Re: new BGP hijack & visibility tool “BGPalerter”

16 Aug 2019

      On Fri, Aug 16, 2019 at 5:02 AM Robert Kisteleki <robert@ripe.net> wrote:
...
Hi,
On 2019-08-15 17:38, Christopher Morrow wrote:
...
This looks like fun!
(a few questions for the RIPE folk, I think though below)
What is the expected load of streaming clients on the RIPE service? (I
wonder because I was/am messing about with something similar, though
less node and js... not that that's relevant here).
One of the (IMO) most useful features is that you can filter what you
want to receive. In fact this makes the service useful :-) So unless you
want to tune in to a significant portion of BGP chatter, the load should
not be substantial.
yup, I can see a usecase clearly for: "This is my prefix set, and my
transit-as-set, tell me when there are deviations" (which is probably
2 different connections with 2 different filters to the not-fire-hose
feed - oh the docs say you can provide more than one filter, ok...
cool)

The firehose is perhaps more friendly for folk like an ISP that could
offer some form of monitoring for their customer's prefixes?
It's also useful (to me anyway) to tell me: "I see prefix-A picked up
a new Origin? odd?" or "Wow, someone 7007'd themselves!"
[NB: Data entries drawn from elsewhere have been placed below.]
{"compound": "(100) Ir₂Si surface", "space_group": "#62", "system": "10.5 Å thick layer", "method": "r2SCAN+SOC", "calculated energy gap [eV]": 0.0}
{"compound": "IrPd₂AgO₆", "space_group": "#146", "method": "SevenNet-0 (machine-learned potential)", "G_VRH [GPa]": 22.99, "isotropic Young's modulus in the Voigt–Reuss–Hill (VRH) scheme [GPa]": 65.07, "second-order elastic constant C11 [GPa]": 194.9, "second-order elastic constant C12 [GPa]": 142.4, "second-order elastic constant C13 [GPa]": 104.9, "second-order elastic constant C33 [GPa]": 126.3}
{"compound": "Mg₂Y₃Sc", "space_group": "#123", "system": "V(Y)⁰ center (next to 8 Mg and 6 Y), 54-site supercell, all Δμ = 0 relative to the elemental phases", "method": "r2SCAN meta-GGA", "formation energy [eV]": 1.9}
{"compound": "BaSrRhH₅", "space_group": "#44", "method": "RPA@r2SCAN", "ΔE_mix vs. I4mm Sr₂RhH₅ and I4mm Ba₂RhH₅ [meV atom⁻¹]": 12.44}
{"compound": "Fe₂CoPt₃", "space_group": "#65", "method": "DFT (PBEsol)", "magnetic moment [μ_B/atom]": 1.5}
{"compound": "(100) marcasite iron disulphide surface", "system": "11.0 Å thick layer", "method": "r2SCAN meta-GGA", "remark": "doubtful", "E_vac − EF [eV]": 4.7}
{"compound": "V3Cr3Ge2", "space_group": "R32", "method": "DFT (PBEsol)", "second-order elastic constant C33 [GPa]": 389.4, "second-order elastic constant C44 [GPa]": 140.7, "Poisson's ratio (Voigt–Reuss–Hill average)": 0.258, "polycrystalline longitudinal sound velocity [km/s]": 7.245, "transverse wave speed cT in a polycrystalline solid [km/s]": 4.136, "θD^el [K]": 594.1}
{"compound": "CuCdHgAlS₄", "space_group": "#82", "method": "DFT (PBEsol)", "transverse wave speed cT in a polycrystalline solid [km/s]": 2.168, "θD^el [K]": 261.9}
{"compound": "delafossite copper(I) aluminate", "space_group": "#166", "system": "Co(Cu) center, 1 out of 16", "method": "HSE06 hybrid DFT", "lattice parameter along the a axis [Å]": 2.855, "length of lattice vector c [Å]": 16.95, "mean distance between the dopant and its 2 nearest neighbours [Å]": 1.866, "change in average atomic volume [%]": 0.137}
{"compound": "Y2CoAl", "space_group": "P4/mmm", "system": "(110) surface, 4.8 Å film", "method": "HSE06 hybrid DFT", "remark": "doubtful", "DOS spin polarization near EF [%]": -44.22}
{"compound": "(101̄1) TiAg₂ surface", "space_group": "#191", "system": "6.7 Å thick layer", "method": "OFR2", "density of states within about 0.2 eV of the Fermi energy [states/eV per atom]": 0.946}
{"compound": "CaLaBi₆", "space_group": "#123", "system": "As(Bi) center (next to 8 Bi and 4 Ca), 1 out of 24", "method": "DFT (PBEsol)", "remark": "doubtful", "substitution energy [eV]": 0.1}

which isn't clearly (to me anyway) simple to do in the 'not firehose'
version of the stream/service...

The firehose also looks like a great feed to add to my other internal
route monitoring things:
  1) get bgp data from my firewall's upstream devices
  2) get bgp from my internal network
  3) eat bmp from my PE/CE device set
  4) add rislive-firehose
  5) add routeviews/ris update data when available (poll each 15m min,
process mrt && ingest data)

determine what patterns/filters/thigns I want to monitor: "did prefixX
just change upstream ASN and I should bias traffic differently toward
that prefix?" etc...
...
...
I hadn't seen the ripe folk pipe up anywhere with what their SLO/etc
is for the ris-live service? (except their quip about: "used to run in
a tmux session I had to occassioanlly ssh into <foo> and restart when
<foo> rebooted" I believe the end of that quip in Iceland was: "and
now its' running as a real service")
It's in between those. We now have a conscious setup which should also
be able to scale up, but bits and pieces (like full monitoring of the
service) are still being developed.
ok cool! as with my question to John Curran about ARIN service SLOs
I'm really asking:
  "Hey, if I inputting this data into my business process I want to
know what to expect from a performance/scalability/outage/reliability
perspective"

if that's not written down and published then some folks MAY chose to
believe: "Well, it's available now, and now and now.. so 'always,
100%!!' seems sane!"
or others may choose to believe; "Well, nice toy you have there... let
me know when it's ready for me to ingest into my production
monitoring/etc systems" <toddle off to the corner to play ball with
cartman...>
...
...
Also, one of the strengths to the 'monitoring as a service' folks is
their number of collection points and breadth of ASN to which they
interconnect those points/ RISLive, I think, reports out from ~37 or
so RIPE probes, how do we (the internet) get more deployed (or better
interconnection to the current sets)? and maybe even more
imoprtantly... what's the right spread/location/interconnectivity map
for these probes?
RIS Live provides data from RIS, which has a bunch of collectors around
the world (see
https://www.ripe.net/analyse/internet-measurements/routing-information-servi...)
with many hundreds of peering sessions. But it is by no means complete
in terms of coverage.
If and how the community (NANOG or RIPE or else) should work on optimal
data collection is indeed a useful discussion to have.
ok, cool! :)
...
Cheers,
Robert
...
thanks! for showing what's possible with tooling being developed by
like minded individuals :)
-chris